Letter of Credit Agreements

 

The Company has agreements with certain financial institutions to provide collateralized facilities for the issuance of letters of credit (“LC Agreements”). These financial institutions issue letters of credit on behalf of the Company primarily in support of the self-insurance program previously discussed within this Note. The Company pays quarterly fees to the financial institutions based on the amount of letters of credit outstanding. The LC Agreements contain no financial ratios or financial covenants which the Company is required to maintain.

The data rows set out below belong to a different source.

Computed values

compound; space group; system; method; remark; result
NH2/NH-terminated β-Si3N4(0001) (6.0 NH2 nm⁻², 6.0 NH nm⁻²); -; "band of the rock of CH3 bonded to N (mixed with the rock of CH3 bonded to C; the higher in wavenumber of 2 such; 3 modes per cell) at the reacting site after the step N-H* + Hf(NEtMe)4 → N-Hf(NEtMe)3* + HNEtMe, in-plane cell area of 1.5 nm²"; rev-vdW-DF2; "such values missed their lab check in r2SCAN+rVV10; the product may have lower forms"; intensity-weighted centroid of the harmonic frequencies 1193 cm⁻¹
quartz (SiO2); P3_221; Cu_i-C_Si pair, charge +1, C2 symmetry, local vibrational mode: the highest of 4; HSE06 at r2SCAN's lattice; "its lab check passed, but had no case like this; the structure may be metastable in r2SCAN; may lie within the host's longitudinal optical band"; harmonic vibrational frequency 1271 cm⁻¹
Crystal, Symmetry, Case, experimental value, Functional, Computed direct band gap [eV]
carbon(110) surface, "Fd-3m, cubic", "hydrogen-terminated film, 6.3 Å thick", "bulk C (diamond, Fd-3m): smallest direct gap 7.4 eV (300 K)", r2SCAN meta-GGA, 2.688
Simulation summary

When LaOsSi3 in I4mm (r2SCAN structure) is calculated with PBEsol + Boltzmann transport with a constant mean free path (remark: the same calculation in r2SCAN missed its lab check), the ordinary Hall coefficient R0 at 295 K in a weak field parallel to a (negative for electron-like carriers) is 1.17 ×10⁻¹⁰ m³/C, the normal Hall coefficient at 295 K in a weak magnetic field parallel to c (negative for n-type conduction) is 1.51 ×10⁻¹⁰ m³/C and the ordinary ⟨RH⟩ (295 K, B → 0, orientation average) is 1.28 ×10⁻¹⁰ m³/C.

We ran ωB97M-V//ωB97X-D3(BJ) on the gas-phase dissociation InEt2Cl⁻ → InEtCl⁻ + C2H5 (remark: not checked against measurements) and found that its energy of dissociation at 0 K is 1.22 eV.

When the reaction AlH(CH3)2F* → AlH(CH3)2* + F* on Al/Rh-terminated RhAl(110) is calculated with r²SCAN+rVV10//rev-vdW-DF2 (remark: this method puts whole depositions too far uphill; a pose with a barely broken bond is lower; a bond is so stretched that an adsorbate may be little more than its pieces), the reaction energy E_rxn, non-interacting separate adsorbates is 0.52 eV.

We ran transition-state theory on ωB97M-V//r²SCAN+rVV10 on HfCl4 adsorbed on a full inhibitor layer of trimethoxy(propyl)silane (bound by Si(nPr)(OMe)3 + H* → SiC5H13O2* + CH4O; 2.3 per nm²), less one molecule per cell, on hydroxylated monoclinic ZrO2 (-111) surface with a bridging OH density of 4.5 nm⁻² (1.33 nm² supercell, gas pressure 10 Pa) (remark: not checked against measurements; with estimated vibrations) and found that its log10(θ) at adsorption-desorption equilibrium for the intact molecule, 250 °C, reactions ignored is 0.0.

When nitrogen adatom on the (111) face of NiSi with both nickel and silicon in the terminating layer is calculated with rev-vdW-DF2 (remark: this method missed its lab check), the formation energy with NH3(g) and H2(g) as reference states is 0.13 eV.

We ran PBEsol ΔSCF on r²SCAN geometries on Sn on Ga's site next to a vacancy of Ga in InGaZnO4 in P2/m (Ga and Zn ordered in rows, charge -2, atom: O with 2 Zn at 1.91 Å and 1 Sn at 1.98 Å, 2.0 Å from the defect) (remark: such values missed their lab check) and found that its O 1s BE shift referenced to the same crystallographic site in the pristine host is -1.11 eV and its O 1s core-level binding energy shift relative to the average over O sites in the perfect crystal is -1.01 eV.

We ran RPBE on pseudomorphic Ag on Pt(111) (remark: the same calculation in r2SCAN+rVV10 missed its lab check on wetting) and found that its formation energy per atom of monolayer 1 relative to the unstrained bulk metal (negative = wetting) is -0.25 eV, its formation energy per atom of monolayer 2 relative to the unstrained bulk metal is 0.00 eV, its formation energy per atom of monolayer 3 relative to the unstrained bulk metal is 0.06 eV, its formation energy of the first monolayer per unit area, from the bulk metal and the bare substrate is -0.59 J/m2, its energy released per atom on forming the first monolayer from free gas-phase atoms (positive if exothermic) is 2.27 eV and its energy of the substrate-capped first monolayer relative to the uncapped overlayer, per film atom is 0.09 eV.

We ran rev-vdW-DF2//r²SCAN+rVV10 on the reaction O-H* + Ru(dmpd)2 → O-Ru(dmpd)* + Hdmpd (Ru(dmpd)2 = bis(2,4-dimethylpentadienyl)ruthenium) on β-Si3N4(0001) with 6.0 OH and 6.0 NH per nm² (1.50 nm² cell) (remark: r2SCAN+rVV10 missed its lab check on barriers; a lower path may exist; the saddle may be that of another motion; the slab has a lower form) and found that its activation barrier from the adsorbed state is 0.98 eV and its transition-state level, with the zero of energy at the separated reactants is 0.21 eV.

We ran ωB97M-V without VV10//ωB97X-D3(BJ) on gaseous Si(vinyl)F3 (name: trifluoro(vinyl)silane) and found that its permanent dipole moment is 2.62 D.

When Ti_C in diamond (carbon) (charge -1, spin 1/2, about D2d symmetry, nucleus: C with 4 C at 1.54 Å, 4.36 Å from the atom with the most spin, mean of 8 alike) is calculated with r²SCAN on HSE06 geometries, the spin density integrated over the atom's Voronoi cell is 0.002 electrons.

We ran r2SCAN meta-GGA on tantalum metal in Im-3m, cubic (fully relaxed (110)[1-11] shear deformation) (remark: the structure may change to another form before the highest stress) and found that its strain normal to the shear plane at 12.2% shear strain is -0.3 %, its strain normal to the shear plane at 14% shear strain is -0.4 %, its strain normal to the shear plane at 17.5% shear strain is -0.1 %, its strain normal to the shear plane at 21% shear strain is 0.6 %, its strain normal to the shear plane at 22.8% shear strain is 0.9 % and its strain normal to the shear plane at 24.5% shear strain is 1.4 %.

When an interstitial Cu impurity in carbon-doped silicon oxide (SiCOH) with 2 CH3 per 3 Si (q = +2, ensemble mean over amorphous models, lowest-energy site in each) is calculated with r2SCAN meta-GGA (remark: the glass is a bond-switching model), the electrons lost by Cu according to Bader charge analysis is 1.25 e and the total magnetization is 1 μB.

We ran B2GP-PLYP-D3(BJ)//ωB97X-D3(BJ) on the gas-phase dissociation HfCl(OMe)2 → HfCl(OMe) + OCH3 (remark: not checked against measurements; the spin-orbit correction may lower a closed shell slightly too much) and found that its bond dissociation energy D_0 is 5.09 eV.

When the reaction Ti(N(CH3)2)Cl* → Ti(N(CH3)2)* + Cl* on Si-terminated C49-TiSi2(021) (axes a < c < b) is calculated with harmonic transition-state theory on RPBE//rev-vdW-DF2, the log10 k_fwd (s⁻¹) at 200 °C is 10.0, the log10 k_fwd (s⁻¹) at 300 °C is 10.6, the log10 k_fwd (s⁻¹) at 400 °C is 11.1 and the log10 of the site-normalized backward rate constant in s⁻¹ at unit coverages, 300 °C is 9.1.

When the reaction Si-O + NH3 → Si-NH2 + H-O of one molecule with one Si-O bond in OSG (SiCOH) with two methyl groups per three Si atoms (modeled as Si27C18O45H54) (product structure from scission of a representative 1.61 Å bond in a 145° Si–O–Si bridge, target Si originally bound to 4 O, departing O to 2 Si) is calculated with r²SCAN+rVV10 (remark: the glass is a bond-switching model), the Bader charge on Si at the site of attack is 3.24 e, the partial charge (Bader) on the leaving O is -1.49 e, the AIM charge on the nitrogen atom from the reactant molecule is -1.63 e and the net atomic charge of the transferred H from Bader analysis is 0.65 e.

We ran ωB97M-V/SMD//B3LYP-D4 on the aqueous reaction HF + H15FSi10 (SMILES F[SiH]1[SiH]2[SiH2][SiH]3[SiH2][SiH]([SiH2]2)[SiH2][SiH]1[SiH2]3) → H16F2Si10 (SMILES F[SiH](F)[SiH]1[SiH2][SiH]2[SiH2][SiH2][SiH2][SiH]([SiH2]2)[SiH2]1) (1 molar in pure water, molecules treated as undissociated, explicit solvent omitted) (remark: checked against only a few measurements; the continuum hydrates HF too weakly) and found that its Gibbs free energy change for the reaction at 25 °C is -91.9 kJ/mol and its electronic reaction energy is -123.2 kJ/mol.

When the dissociation of an isolated RuH(CO)4 molecule into Ru(CO)4 and H⁻ upon capture of a free electron is calculated with B2GP-PLYP-D3(BJ)//ωB97X-D3(BJ) (remark: not checked against measurements), the thermodynamic threshold energy at 0 K is 1.61 eV.

When an O atom (bonded to 4 In at 2.09 to 2.42 Å) in a-InGaZnO (In:Ga:Zn = 3:2:1) (sample 1, generated by quenching, no defect introduced) is calculated with r²SCAN with semicore states (remark: such values missed their lab check; a learned potential made the glass), the ¹⁷O quadrupolar coupling constant C_Q is 3.05 MHz.

When single Cd atom on free-standing graphene with a C monovacancy (adsorption configuration, supercell of 71 atoms excluding the adatom) is calculated with r²SCAN+rVV10, the work function on the adatom side of the sheet is 4.27 eV.

When Al5W in P6322, hexagonal (W-rich by 0.2 at.%) is calculated with r²SCAN + transition-state theory with r²SCAN vibrations (remark: this method missed its lab check on diffusion in compounds; a lower path may exist), the diffusion activation energy Q of W in the c direction at 300 °C (net atomic transport, not tracer) is 3.24 eV, the log₁₀(Dc / cm² s⁻¹) for net W transport at 100 °C (non-tracer) is -47.3, the log₁₀(Dc / cm² s⁻¹) for net W transport at 300 °C (non-tracer) is -32.0, the log₁₀(Dc / cm² s⁻¹) for net W transport at 400 °C (non-tracer) is -27.8, the Arrhenius pre-exponential term for net W transport diffusivity along [001], not tracer diffusivity is 0.0003 cm²/s and the c-axis diffusion activation volume of W for net transport, not tracer diffusion is 0.78 atomic volumes.

When the aqueous cleavage of the Ga-O bond of [Ga(OH)3-OSi(OH)3]⁻ (a cluster model of a silicate of Ga) by H2O2 (keeping its O-O bond) (3 additional explicit H₂O, etchant at 1 mol L⁻¹, path starting with binding of the new group at the metal center) is calculated with r²SCAN-D4/SMD//B3LYP-D4 (remark: this method missed its lab check; includes the metal's uptake of water; the metal may hold too few waters; forms with a further bridge, which can be much lower, were left out), the free energy of the product complex with respect to the isolated reactants at 25 °C is 4.2 kJ/mol.

When the electron-induced dipolar dissociation of gaseous SiH2Cl into H⁻ and SiHCl⁺ is calculated with PBE0-D3(BJ)//ωB97X-D3(BJ) (remark: not checked against measurements), the thermodynamic threshold energy at 0 K is 11.00 eV.

When a nearest-neighbor Fe_Ga–H_i pair in gallium(III) nitride (charge 0, spin 2, about Cs symmetry, nucleus: Ga with 4 N at 1.92 to 1.96 Å, 3.4 Å from the atom with the most spin) is calculated with HSE06 hybrid DFT (remark: the isotropic part lacks core polarization), the ⁶⁹Ga isotropic hyperfine coupling is 11.8 MHz and the ⁶⁹Ga anisotropic hyperfine parameter b (A∥ = a + 2b) is 1.13 MHz.

We ran ωB97X-D3(BJ) on the ligand redistribution SnCl2(g) + BH3(g) → SnHCl(g) + BH2Cl(g) and found that its newly formed Sn–H bond distance in product 1 is 1.77 Å, its Mayer bond order of the new Sn-H bond in the first product is 0.96 and its Sn Hirshfeld charge (first product) is 0.39 e.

The LC Agreements require cash or short-term investments to be pledged as collateral for outstanding letters of credit. As of June 30, 2013, the Company had letters of credit outstanding of $22.3 million (including $19.8 million which were issued under the accounts receivable securitization facility previously described within this Note), of which $1.9 million were collateralized by restricted cash under the LC Agreements. The Company had up to $73.1 million available as of June 30, 2013 for issuance of letters of credit, subject to the Company’s compliance with the requirements of issuance.

 

The Company has programs in place with multiple surety companies for the issuance of partially secured or unsecured surety bonds in support of the self-insurance program previously discussed within this Note. As of June 30, 2013, surety bonds outstanding related to the collateralized self-insurance program totaled $13.3 million, which were collateralized by letters of credit of $3.8 million issued under the previously described accounts receivable securitization facility. Under separate uncollateralized bond programs, surety bonds outstanding related to the Company’s self-insurance program totaled $45.2 million as of June 30, 2013.